As every Pittsburgher now knows, the Indonesian corpse flower blooms only for a few days — and it reeks like rotting flesh during that time. When such a flower bloomed at Phipps Conservatory last month, thousands of locals turned out to see it, and smell it, for themselves. Even New York papers took notice, giving Pittsburgh the kind of national "earned media" tourism officials willingly furnish real corpses for.
Corpse flowers, after all, bloom just once a decade. And a lot can change in 10 years. Just look at how Pittsburgh responded the last time a local scent got national attention.
Almost 10 years ago to the day — on Oct. 30, 2003 — the comic strip "Get Fuzzy" spawned the kind of local outrage normally reserved for away-team desecrations of the Terrible Towel. In that day's installment, the protagonist's talking housecat visits a travel agency to ask about vacations "based primarily on smell." The punchline: A travel agent hands over a brochure from Pittsburgh.
Though "Get Fuzzy" didn't appear locally back then, nearly 400 Pittsburgh loyalists contacted strip creator Darby Conley, the Pittsburgh Post-Gazette reported: "I've never gotten death threats before," Conley told the paper.
But we may owe Conley an apology: There's apparently a market for stench-based tourism here after all.
A reported 12,000 people showed up at Phipps while its corpse flower was in bloom. Some stood in line for hours, hoping to catch a whiff.
If only we'd known. If only we'd realized that people would pay admission to smell something terrible. We might have handled the city's vaunted Renaissance much differently.
Today, "Washington's Landing" is a tony mixed-use housing and office development along the Allegheny River. But back when it was known as Herr's Island, it housed a cattle yard, slaughterhouse and rendering plant. Together, reported the Pittsburgh Press in 1974, "they produce the famous ‘Herr's Stink.' ... The smell is so bad, say workmen on the 31st Street Bridge over the island, that ‘you can't even drink your coffee when the wind blows the wrong way.'"
Then-mayor Tom Murphy redeveloped the island in the mid-1990s, thereby depriving Pittsburgh of a chance to capitalize on stench tourism year-round. But he almost made up for it by backing a plan to refurbish the former LTV coke works in Hazelwood.
That site, too, could have been a mecca for odor connoisseurs. According to a 1989 LTV "Odor Study" (recently posted online by local blogger Chris Briem), residents identified such scents as coal tar, burnt mothballs and the evocative "general coke-plant odor." But Pittsburgh's olfactory sense was perhaps less sophisticated than it is today, and Murphy's plan failed in the face of resident opposition. Now the LTV site is slated for yet another mixed-use development, with office space and housing and terrific river views. But not, so far as I can tell, a single skunk-cabbage patch to attract olfactory thrill-seekers.

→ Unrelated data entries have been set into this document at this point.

Neural-network predictions (not calculations):

Calculations on a-GeSbTe (atomic ratio Ge:Sb:Te = 20:43:37) with an ML model of a learned potential yield a density of 5.87 g/cm³.
Calculations on amorphous As18Ge15Te54Se13 with an ML model of a learned potential yield a density of 5.09 g/cm³.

| Crystal | Symmetry | System | Functional | Remark | Result |
|---|---|---|---|---|---|
| Sr₂SnSe₄ | Cmm2 | - | ML-r2SCAN+rVV10 | without LO-TO splitting | highest Γ-point phonon frequency 251 1/cm |
| SrO₃ | Aea2 | chlorine dopant on an oxygen site (Cl_O) | ML-HSE06 | further charges may be stable | E(+/0) - E_VBM 1.02 eV |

Estimates from a network trained on simulations for possibly hypothetical materials (not first-principles results):

Q: What does ML-r2SCAN+rVV10 give for La4N3 (lanthanum nitride) [No. 12]?
A: The formation energy is -1.36 eV per atom.

Q: What does ML-r2SCAN give for UCr14Ba8Be8O40 [No. 10]?
A: The formation energy is -2.79 eV per atom.

Task: estimate the ML-r2SCAN+rVV10 result for V2CAs2 [P-3m1].
Answer: formation energy -0.38 eV per atom

Q: What does ML-r2SCAN give for CuSc3O6 (copper scandium oxide) [No. 148]?
A: The formation energy is -3.02 eV per atom.

Task: estimate the ML-r2SCAN result for ZrHf2Ge2C2 [No. 164].
Answer: formation energy -0.76 eV per atom

Q: What does ML-r2SCAN+rVV10 give for MoGdTe2 (molybdenum gadolinium telluride) [No. 166]?
A: The formation energy is -0.72 eV per atom.

Task: estimate the ML-r2SCAN+rVV10 result for K2Na2UTe4 [C2/m].
Answer: formation energy -1.19 eV per atom

Q: What does ML-r2SCAN give for intermetallic Sc5Co6NiAu2 [No. 35]?
A: The formation energy is -0.38 eV per atom.

Q: What does ML-r2SCAN+U give for CoU4Pu2Se2O9 [No. 123]?
A: The formation energy is -3.09 eV per atom.

Task: estimate the ML-r2SCAN result for Cd6Al6Mg5Si3O26 [No. 10].
Answer: formation energy -2.66 eV per atom

Q: What does ML-r2SCAN give for intermetallic La2IrPt [No. 164]?
A: The formation energy is -1.04 eV per atom.

Q: What does ML-HSEsol give for SiMo2O8 [No. 58]?
A: The formation energy is -2.08 eV per atom.

Task: estimate the ML-r2SCAN+rVV10 result for AgMgCl3 (silver magnesium chloride) [No. 148].
Answer: formation energy -1.59 eV per atom

Q: What does ML-r2SCAN give for Cd2OSe [No. 122]?
A: The formation energy is -0.91 eV per atom.

Q: What does ML-r2SCAN give for intermetallic Mg12Zn2In7Ga7 [No. 38]?
A: The formation energy is -0.08 eV per atom.

Task: estimate the ML-r2SCAN result for Hf2ZrC3 [Immm].
Answer: formation energy -1.07 eV per atom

Back in the old days, of course, you hardly had to step off the porch to smell something rotten. In the early 1900s, the famous Pittsburgh Survey reported, tens of thousands of households lacked sewer access: "Privy vaults" were often "seen in Pittsburgh full to the brim and overflowing with liquid filth. Some drained down the side of a hill ... into a neighbor's back yard." Saw Mill Run alone was supposed to drain the sewage of some 35,000 residents, but "[a]s a matter of fact excreta were found exposed on the ground at the edge of the run."
Other observers decried the contrast between such squalor and the affluence found in the East End. "Rich men's homes and poor men's hovels! What an anomaly we have here!" protested reformer Abraham Oseroff as he documented the unsanitary conditions he found between Downtown and the prosperous East End.
Oseroff wasn't the only one who failed to realize what a gold mine Pittsburgh really had. By the mid-1900s, civic leaders were busily scrubbing the city's air and water. Even today, local officials talk about our overstressed sewers — which dump raw sewage into the rivers during heavy rains — as if they were problems to fixed, rather than amenities to cash in on.
But then when the mills and rendering plants were running, who could have known that someday a bad smell would be not just a memory here but a novelty — something to seek out? Who could have seen how far we have come?
A century ago, Pittsburghers would pay any price to avoid foul stenches. A decade ago, we threatened anyone who joked about finding them here. But today, thousands of us will pay a $15 admission to seek them out. And it makes you wonder: In a city where artisanal olive oils and ice cubes make up a greater and greater share of local commerce, is a bad smell becoming the ultimate luxury good?